Reference Articles on Turing

What is Artificial Intelligence?

By Jack Copeland

© Copyright B.J. Copeland, May 2000


AI Programming Languages

In the course of their work on the Logic Theorist and GPS, Newell, Simon and Shaw developed their Information Processing Language, or IPL, a computer language tailored for AI programming. At the heart of IPL was a highly flexible data-structure they called a "list". A list is simply an ordered sequence of items of data. Some or all of the items in a list may themselves be lists. This leads to richly branching structures.

In 1960 John McCarthy combined elements of IPL with elements of the lambda calculus--a powerful logical apparatus dating from 1936--to produce the language that he called LISP (from LISt Processor). In the U.S., LISP remains the principal language for AI work. (The lambda calculus itself was invented by Princeton logician Alonzo Church, while investigating the abstract Entscheidungsproblem, or decision problem, for predicate logic--the same problem that Turing was attacking when he invented the universal Turing machine.)

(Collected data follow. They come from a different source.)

compound & space group & system & theory & remark & result & experiment \\
\hline
Zr6Sn3N2 & C2/m & - & BEEF-vdW & - & density of states within about 0.4 eV of the Fermi level 0.635 states/eV per atom & - \\
VOCl & - & sheet, +4.8% biaxial strain in its plane & WC & - & density of states within about 0.2 eV of the Fermi level 0.871 states/eV per atom; spin polarisation near the Fermi level 100 %; largest spin moment on one atom 1.554 μB & - \\
BaSr2Ti3O9 & P-3m1 & +2.4% uniaxial strain along [11-20] & mBJ & - & theoretical band gap 2.65 eV & - \\
CrV$_{2}$MoN$_{4}$ & P$\bar{3}$m1 & biaxial ε$_{∥}$ = -1%, (0001) plane & DFT (PBEsol) & - & volume 8.5 Å³/atom & - \\
GeSi$_{7}$ & Cm & biaxial ε$_{∥}$ = +1.6%, (010) plane & GFN1-xTB (tight binding) & - & volume 22.8 Å³/atom & - \\
PbZn$_{4}$S$_{3}$Te$_{2}$ & I4/mmm & - & MACE-MPA-0 (machine-learned potential) & - & lowest optical phonon at the zone centre (negative if imaginary) -128.8 cm⁻¹ & - \\
Fe$_{2}$CoPd & Cmmm & biaxial ε$_{∥}$ = +0.5%, (001) plane & PET-OMat-S (machine-learned potential) & - & energy relative to the unstrained cell 0.453 meV/atom; mean in-plane stress, positive in tension 1.157 GPa & - \\
Nb2W2CN2 & C2 & C2 order & DFT (PBEsol) & - & density of states within about 0.4 eV of the Fermi level 0.357 states/eV per atom; energy relative to the Imm2 order -10.73 meV/atom & - \\
TaSn$_{2}$ & Fddd & - & DFT (PBEsol) & - & energy of formation -0.10 eV/atom & - \\
BaSr4Ca4 & I4/mmm & - & PBEsol+D3 & doubtful: it includes the strain energy of another functional's geometry & energy of formation 0.02 eV/atom & - \\
Ti & Fm$\bar{3}$m & - & HSE06 hybrid DFT & - & bulk modulus 119 GPa & Ti (α (hcp), P63/mmc): bulk modulus = 105.1 GPa \\
Pt5Ni2 & I4/mmm & +1.5% uniaxial strain along [110] & HSE06 hybrid DFT & doubtful: the cells may be in different spin or electronic states, so their differences needn't come from the stated change & volume 14.2 Å³/atom & - \\
InGa$_{3}$As$_{3}$Sb & P3m1 & - & HSE06 hybrid DFT & - & theoretical band gap 0.18 eV & - \\
NbW2AlC2 & P63/mmc & - & r2SCAN meta-GGA & - & density 11.18 g/cm³; mean distance to the nearest neighbour 2.247 Å; lattice constant a 3.057 Å; lattice constant c 18.78 Å; mean distance from the Nb site to its 6 nearest neighbours 2.222 Å & - \\
ZnCdHg$_{3}$S$_{2}$Te$_{3}$ & Pm & biaxial ε$_{∥}$ = -0.5%, (001) plane & r2SCAN meta-GGA & - & volume 29.8 Å³/atom & - \\
Co$_{5}$CuTi$_{6}$ & Cmmm & biaxial ε$_{∥}$ = +1%, (100) plane & r2SCAN meta-GGA & doubtful & energy relative to the unstrained cell 2.398 meV/atom; mean in-plane stress, positive in tension 2.815 GPa & - \\
Na$_{2}$Li$_{2}$CaBi$_{2}$ & R$\bar{3}$m & - & PET-MAD-S 1.6 (machine-learned potential) & - & shear modulus (Hill average) 20.04 GPa; Young's modulus (Hill average) 47.43 GPa; elastic constant C11 59.61 GPa; elastic constant C12 12.33 GPa; elastic constant C13 11.29 GPa; elastic constant C33 39.71 GPa & - \\
HfZrO$_{4}$ & Cmmm & - & MS2 & - & energy relative to the I41/a structure 29.58 meV/atom & - \\
MgIrSn2 & Cmcm & - & r2SCAN meta-GGA & - & lattice constant a 4.089 Å; lattice constant b 9.839 Å; lattice constant c 8.118 Å; density 9.231 g/cm³; mean distance to the nearest neighbour 2.750 Å; shortest distance from Ir to its first shell of neighbours 2.731 Å & - \\
AuSnSb & P2$_{1}$3 & - & PET-MAD-S 1.6 (machine-learned potential) & - & energy of formation -0.11 eV/atom & - \\
CoZn$_{6}$Pd & P4/mmm & under 10 GPa pressure & DFT-LDA & - & density of states within about 0.2 eV of the Fermi level 0.477 states/eV per atom & - \\
CoPt$_{6}$Sn & P4/mmm & biaxial ε$_{∥}$ = -1%, (001) plane & DFT (PBEsol) & doubtful & magnetocrystalline anisotropy (positive for an easy axis) -0.038 meV/atom; magnetocrystalline anisotropy per volume (positive for an easy axis) -0.411 MJ/m³ & - \\
La$_{4}$GePTe$_{2}$ & Imma & Imma-ordered, unlike-pair fraction 62% & MACE-MPA-0 (machine-learned potential) & - & bulk modulus 57 GPa & - \\
Hf2Ge & I4/mcm & +1% uniaxial strain along [001] & HSE06 hybrid DFT & doubtful & density of states within about 0.2 eV of the Fermi level 0.358 states/eV per atom & - \\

The logic programming language PROLOG (from PROgrammation en LOGique) was conceived by Alain Colmerauer at the University of Marseilles, where the language was first implemented in 1973. PROLOG was further developed by logician Robert Kowalski, a member of the AI group at Edinburgh University. This language makes use of a powerful theorem-proving technique known as "resolution", invented in 1963 at the Atomic Energy Commission's Argonne National Laboratory in Illinois by the British logician Alan Robinson. PROLOG can determine whether or not a given statement follows logically from other given statements. For example, given the statements "All logicians are rational" and "Robinson is a logician", a PROLOG program responds in the affirmative to the query "Robinson is rational?". PROLOG is widely used for AI work, especially in Europe and Japan.

Researchers at the Institute for New Generation Computer Technology in Tokyo have used PROLOG as the basis for sophisticated logic programming languages. These languages are in use on non-numerical parallel computers developed at the Institute. (The languages and the computers are known as "Fifth Generation" software and hardware.)

Other recent work includes the development of languages for reasoning about time-dependent data such as "the account was paid yesterday". These languages are based on tense logic, a type of logic that permits statements to be located in the flow of time. (Tense logic was invented in 1953 by the philosopher Arthur Prior at the University of Canterbury, New Zealand.)